Advertisement

Help for politician pours in, a dollar at a time : Constituents pitch in to pay campaign debts for their mayor, whom they have fondly tagged ‘the Budster.’

Share
SPECIAL TO THE TIMES

In a time of belt tightening and voter discontent, when most Americans are unwilling even to check off a box to donate $1 of their federal taxes to finance national election campaigns, Portland Mayor Bud Clark is being showered with small bills to help pay off his campaign debts.

Clark, known affectionately to his constituents as “the Budster,” has made unlikely news before. He is the figure in a now world-famous poster titled “expose yourself to art,” in which he is seen from the back, standing on a Portland street, wearing a hat, boots and an open rain coat, apparently exposing himself to a statue of a woman in the nude.

Clark is also the owner of a popular Portland tavern, the Goose Hollow Inn, where an eclectic group of patrons in berets and baseball caps gather. The motto of the working-class place is “Dedicated to extremes of opinion” and the saying on its matchbook cover reads: “If violence is your nature either develop your verbal abilities or leave.”

Advertisement

Before Clark became mayor, he had held only one elected office in his life--treasurer of his high school class.

But that experience wasn’t enough to keep him in the black during his election campaigns and, with one year left in his second term of office, he still had a $71,000 campaign debt in the form of a personal loan secured by his home.

A black-tie fund-raising dinner last fall didn’t help much either--in fact, it went so badly that it increased the debt instead of lowering it.

That was when columnist Phil Stanford of the Oregonian, feeling a little sorry for the mayor, suggested, as a joke, that the people of Portland start a “Bucks for Bud” campaign. Stanford urged voters to scrawl greetings on the bills--phrases like “Bye-Bye Bud” or perhaps “Whoop, Whoop,” the mayor’s own signature call.

The results have amazed elected officials elsewhere. So far, the campaign has generated $23,466.20. One local supporter sent a dollar bill with a newspaper photograph of the mayor--sporting a zany pair of goggles--glued over George Washington’s portrait. A law firm sent five lottery tickets and $5. A couple from Mesa, Ariz., sent $2 and wrote: “We stayed in Portland for the summer. Here’s a little help.”

The campaign debt has also been reduced by the reissuing of the “expose yourself to art” poster, which brought in another $6,900.

Advertisement

Late last month, the Chicago Tribune carried a story about the “Bucks for Bud” drive, and that generated new responses. One Chicagoan wrote: “Here’s my buck for Bud. Maybe if you clear up your debt you can come and run for mayor of Chicago. We need someone with a sense of humor and common sense.”

But even with all the public support, Clark has declared he is not running for reelection.

“I’m not a professional politician,” he said in an interview. “This has been like the front lines in the Marine Corps. I ran for the second term because we had not yet instituted community policing, and the convention center was not completed. I wanted to see those things done. They are done now. I have served my time.”

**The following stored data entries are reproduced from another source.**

Relaxed structures from a DFT study of an adlayer of SiF on Pt(111)

They can include metastable forms and reference structures, such as a clean host or a free molecule. Learned potentials proposed many of the starting structures, and made any amorphous part.

A slab (FPt76Si), relaxed in rev-vdW-DF2 with the first 38 atoms held:
78
Lattice="12.1874 0 0 -6.0937 10.5546 0 0 0 25" pbc="T T F"
Pt 0 0 6
Pt 4.811 0.555 6
Pt 9.622 1.111 6
Pt 2.245 1.667 6
Pt 7.056 2.222 6
Pt -0.321 2.777 6
Pt 4.49 3.333 6
Pt 9.301 3.889 6
Pt 1.924 4.444 6
Pt 6.735 5 6
Pt -0.641 5.555 6
Pt 4.169 6.111 6
Pt -3.207 6.666 6
Pt 1.604 7.222 6
Pt 6.414 7.777 6
Pt -0.962 8.333 6
Pt 3.849 8.888 6
Pt -3.528 9.444 6
Pt 1.283 9.999 6
Pt 3.207 0.37 8.283
Pt 8.018 0.926 8.283
Pt 0.641 1.481 8.283
Pt 5.452 2.037 8.283
Pt 10.263 2.592 8.283
Pt 2.886 3.148 8.283
Pt 7.697 3.703 8.283
Pt 0.321 4.259 8.283
Pt 5.132 4.814 8.283
Pt -2.245 5.37 8.283
Pt 2.566 5.925 8.283
Pt 7.377 6.481 8.283
Pt 0 7.036 8.283
Pt 4.811 7.592 8.283
Pt -2.566 8.147 8.283
Pt 2.245 8.703 8.283
Pt -5.132 9.258 8.283
Pt -0.321 9.814 8.283
Pt 4.49 10.369 8.283
Pt 1.61 0.186 10.537
Pt 6.418 0.736 10.537
Pt 11.232 1.302 10.538
Pt 3.85 1.851 10.542
Pt 8.665 2.41 10.537
Pt 6.091 3.518 10.536
Pt 8.343 5.184 10.542
Pt 5.769 6.294 10.537
Pt -4.164 7.957 10.535
Pt 5.451 9.072 10.536
Pt -1.917 9.62 10.537
Pt 2.888 10.182 10.543
Pt 1.29 2.975 10.56
Pt -1.271 4.083 10.56
Pt 3.518 4.63 10.56
Pt 0.966 5.74 10.588
Pt -1.591 6.84 10.561
Pt 3.198 7.402 10.559
Pt 0.649 8.505 10.559
Pt 0.017 0 12.832
Pt 4.819 0.565 12.835
Pt 9.627 1.121 12.832
Pt 2.259 1.637 12.842
Pt 7.062 2.232 12.832
Pt -0.324 2.75 12.834
Pt 4.528 3.326 12.842
Pt 9.284 3.879 12.842
Pt 6.744 5.003 12.835
Pt 4.211 6.121 12.834
Pt -3.231 6.685 12.843
Pt 6.423 7.791 12.834
Pt -0.978 8.369 12.836
Pt 3.882 8.915 12.84
Pt -3.526 9.442 12.837
Pt 1.283 10.042 12.843
Pt 1.995 4.364 12.931
Pt -0.735 5.548 12.929
Pt 1.652 7.33 12.927
Si 0.975 5.751 14.44
F 0.975 5.753 16.03

A slab (FPt76Si), relaxed in rev-vdW-DF2 with the first 38 atoms held:
78
Lattice="12.1874 0 0 -6.0937 10.5546 0 0 0 25" pbc="T T F"
Pt 0 0 6
Pt 4.811 0.555 6
Pt 9.622 1.111 6
Pt 2.245 1.667 6
Pt 7.056 2.222 6
Pt -0.321 2.777 6
Pt 4.49 3.333 6
Pt 9.301 3.889 6
Pt 1.924 4.444 6
Pt 6.735 5 6
Pt -0.641 5.555 6
Pt 4.169 6.111 6
Pt -3.207 6.666 6
Pt 1.604 7.222 6
Pt 6.414 7.777 6
Pt -0.962 8.333 6
Pt 3.849 8.888 6
Pt -3.528 9.444 6
Pt 1.283 9.999 6
Pt 3.207 0.37 8.283
Pt 8.018 0.926 8.283
Pt 0.641 1.481 8.283
Pt 5.452 2.037 8.283
Pt 10.263 2.592 8.283
Pt 2.886 3.148 8.283
Pt 7.697 3.703 8.283
Pt 0.321 4.259 8.283
Pt 5.132 4.814 8.283
Pt -2.245 5.37 8.283
Pt 2.566 5.925 8.283
Pt 7.377 6.481 8.283
Pt 0 7.036 8.283
Pt 4.811 7.592 8.283
Pt -2.566 8.147 8.283
Pt 2.245 8.703 8.283
Pt -5.132 9.258 8.283
Pt -0.321 9.814 8.283
Pt 4.49 10.369 8.283
Pt 1.599 0.184 10.54
Pt 6.423 0.742 10.54
Pt 3.843 1.849 10.535
Pt 6.101 3.51 10.54
Pt 3.523 4.623 10.532
Pt 0.958 5.734 10.54
Pt 5.781 6.287 10.533
Pt -1.601 6.839 10.541
Pt 3.211 7.41 10.534
Pt -4.164 7.95 10.536
Pt 0.648 8.521 10.537
Pt 5.456 9.073 10.54
Pt -1.924 9.625 10.534
Pt 11.221 1.303 10.581
Pt 8.677 2.404 10.581
Pt 1.262 2.957 10.559
Pt -1.286 4.057 10.58
Pt 8.354 5.16 10.558
Pt 2.901 10.203 10.559
Pt 4.815 0.552 12.826
Pt 2.277 1.662 12.837
Pt 7.028 2.22 12.837
Pt 4.497 3.341 12.828
Pt 1.954 4.455 12.836
Pt 6.719 5.017 12.838
Pt -0.624 5.591 12.836
Pt 4.176 6.109 12.825
Pt -3.211 6.693 12.838
Pt 1.612 7.22 12.828
Pt 6.419 7.775 12.832
Pt -0.963 8.343 12.828
Pt 3.856 8.863 12.833
Pt -3.517 9.45 12.829
Pt 1.276 9.985 12.835
Pt -6.064 10.525 12.837
Pt 9.589 1.014 12.96
Pt -0.211 2.791 12.955
Pt 9.243 3.977 12.956
Si 10.27 2.599 14.468
F 10.269 2.599 16.058

A slab (F3Pt76Si3), relaxed in rev-vdW-DF2 with the first 38 atoms held:
82
Lattice="12.1874 0 0 -6.0937 10.5546 0 0 0 25" pbc="T T F"
Pt 0 0 6
Pt 4.811 0.555 6
Pt 9.622 1.111 6
Pt 2.245 1.667 6
Pt 7.056 2.222 6
Pt -0.321 2.777 6
Pt 4.49 3.333 6
Pt 9.301 3.889 6
Pt 1.924 4.444 6
Pt 6.735 5 6
Pt -0.641 5.555 6
Pt 4.169 6.111 6
Pt -3.207 6.666 6
Pt 1.604 7.222 6
Pt 6.414 7.777 6
Pt -0.962 8.333 6
Pt 3.849 8.888 6
Pt -3.528 9.444 6
Pt 1.283 9.999 6
Pt 3.207 0.37 8.283
Pt 8.018 0.926 8.283
Pt 0.641 1.481 8.283
Pt 5.452 2.037 8.283
Pt 10.263 2.592 8.283
Pt 2.886 3.148 8.283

Earlier this month, Clark’s assistant, Diane Trudo, reported the arrival of a $50 contribution from Sen. Paul Simon (D-Ill.), who wrote: “As one who has become a Bud Clark fan, I’m enclosing a small contribution toward that deficit.”

Clark has been a colorful figure in Portland ever since his first mayoral campaign began in 1983. He is always seen with a fresh rose in his lapel (Portland is “The Rose City”) and often is seen pedaling his bicycle to meetings and appointments outside of City Hall.

At the end of his first term in 1987, one local newspaper story painted a picture of a mayor who was “politically naive” but who was “growing in his ability to manage and lead a city he so unabashedly loves.”

During his second term, Clark has received good marks for handling the city’s fiscal problems, promoting the city and the state in Asia and establishing a community approach to policing.

Advertisement

But perhaps his best marks came from the constituent who scribbled, “Budster, You are loved” across a dollar donation, or from the one who wrote: “Any mayor who still has a campaign debt after seven years in office has got to be honest.”

Columnist Stanford agrees.

“In most other towns, just after a victory the mayor and his aides would haul in the heavies and say, ‘we need $10,000 from each of you, thanks very much. We hope you enjoyed the lunch.’

“He’s not like that,” Stanford said. “That’s what people like.”